Spin dynamics in continuous wave and pulsed ENDOR spectroscopy of coals

ENDOR experiments on coals recorded using continuous wave (CW) and pulsed techniques appear to give qualitatively different spectra. A matrix proton signal dominates the ENDOR spectrum of coals recorded in the CW ENDOR experiment while both a matrix and local proton ENDOR signals with huperfine couplings of up to 20 MHz are observed in spectra recorded using pulsed excitation techniques. Analysis of these spectra lead to different implications for the structure of the molecules that host the unpaired electron.
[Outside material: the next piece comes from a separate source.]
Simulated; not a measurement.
{"formula": "La2BeGa2O7", "space_group": "P-42_1m", "property": "electric field gradients and quadrupole couplings", "method": {"name": "r²SCAN", "program": "dft", "known_error": "In our tests on 74 crystals, 83 quadrupole couplings of various elements lay typically 10% from the measured ones, and within 25% four times in five, though small ones can be far off."}, "notes": ["The gradients are for atoms at rest. Vzz is the tensor's principal value of largest size. A coupling is the size of eQVzz/h, for the isotope's tabulated quadrupole moment Q (Stone, IAEA, INDC(NDS)-0833, 2021). A site's number counts its element's sites in the structure's order.", "The remaining notes are on the crystal's structure and ground state.", "The gap in r²SCAN is typically 20 to 30% too narrow, by our tests."], "caution": "Some of these results are doubtful; see the notes after them.", "structure": {"cell": {"a": 7.782, "c": 5.249}, "sites": [["La", "4e", 0.1673, 0.6673, 0.487], ["Be", "2a", 0, 0, 0], ["Ga", "4e", 0.3496, 0.8496, 0.0299], ["O", "2c", 0, 0.5, 0.8126], ["O", "4e", 0.3653, 0.8653, 0.6846], ["O", "8f", 0.0893, 0.1474, 0.8112]], "relaxed_in": "r²SCAN", "starting_structure": "a calculated one from the Materials Project"}, "values": {"sites": {"La": {"Vzz_1e21_V_per_m2": -20.5, "asymmetry": 0.01, "isotope": "139La", "quadrupole_coupling_size_MHz": 102, "highest_NQR_line_MHz": 21.9}, "Be": {"Vzz_1e21_V_per_m2": -0.02, "asymmetry": 0.0, "isotope": "9Be", "quadrupole_coupling_size_MHz": 0.026, "highest_NQR_line_MHz": 0.013}, "Ga": {"Vzz_1e21_V_per_m2": 4.37, "asymmetry": 0.69, "Vzz_axis": "towards a neighbouring O", "isotope": "69Ga", "quadrupole_coupling_size_MHz": 18.1, "highest_NQR_line_MHz": 9.72}, "O1": {"Vzz_1e21_V_per_m2": -4.22, "asymmetry": 0.96, "isotope": "17O", "quadrupole_coupling_size_MHz": 2.61, "highest_NQR_line_MHz": 0.696}, "O2": {"Vzz_1e21_V_per_m2": 6.66, "asymmetry": 0.03, "isotope": "17O", "quadrupole_coupling_size_MHz": 4.12, "highest_NQR_line_MHz": 1.24}, "O3": {"Vzz_1e21_V_per_m2": 4.88, "asymmetry": 0.37, "isotope": "17O", "quadrupole_coupling_size_MHz": 3.02, "highest_NQR_line_MHz": 0.884}}}, "ground_state": {"method": "r²SCAN", "program": "dft", "energy_above_hull_meV_per_atom": 46, "magnetic_order": "none"}, "notes_on_the_results": {"notes": ["By Löwdin's projections, Ga's p orbital along the axis of Vzz holds 0.44 electrons, and the two across it 0.45 each on average. These counts move charge from anions to cations, so they compare only between sites with like neighbours, and to about 0.03 electron. In our tests an imbalance of under 0.2 electron followed the gradient poorly.", "Where the asymmetry is near 1, Vzz's sign and axis say little."]}, "run_times": {"this_property": ["r²SCAN single point with electric field gradients (24 atoms, 175 k-points): 71 s on 4 vCPUs (Intel Xeon).", "r²SCAN single point (24 atoms, 175 k-points): 72 s on 4 vCPUs (Intel Xeon).", "Together these used 9.5 vCPU-minutes."]}}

Using a combination of pulsed EPR (Electron Spin Echo, FID detected hole burning) and pulsed Electron Nuclear Multiple Resonance (Sub-level relaxation, hyperfine selective ENDOR, EPR sub-spectra) experiments, we investigate the electron and nuclear spin dynamics in order to reconcile the different signal amplitudes observed in the CW and pulsed ENDOR spectra. In the CW ENDOR experiment, the results of the FID detected hole burning experiments prove that the low ENDOR signal intensity can not be attributed to spectral diffusion mechanisms competing with ENDOR mechanisms. Instead, we find that an unfavorable ratio of the electron and nuclear spin relaxation rates results in small local ENDOR signals. The matrix line dominates the spectrum because of the large number of matrix protons. In the pulsed ENDOR experiment, the hyperfine contrast selectivity mechanism suppresses the intensity of the matrix ENDOR signal and enhances the amplitudes of the local ENDOR signals. In addition, the ENDOR signal is not a function of the ratio of the electron and nuclear relaxation rates.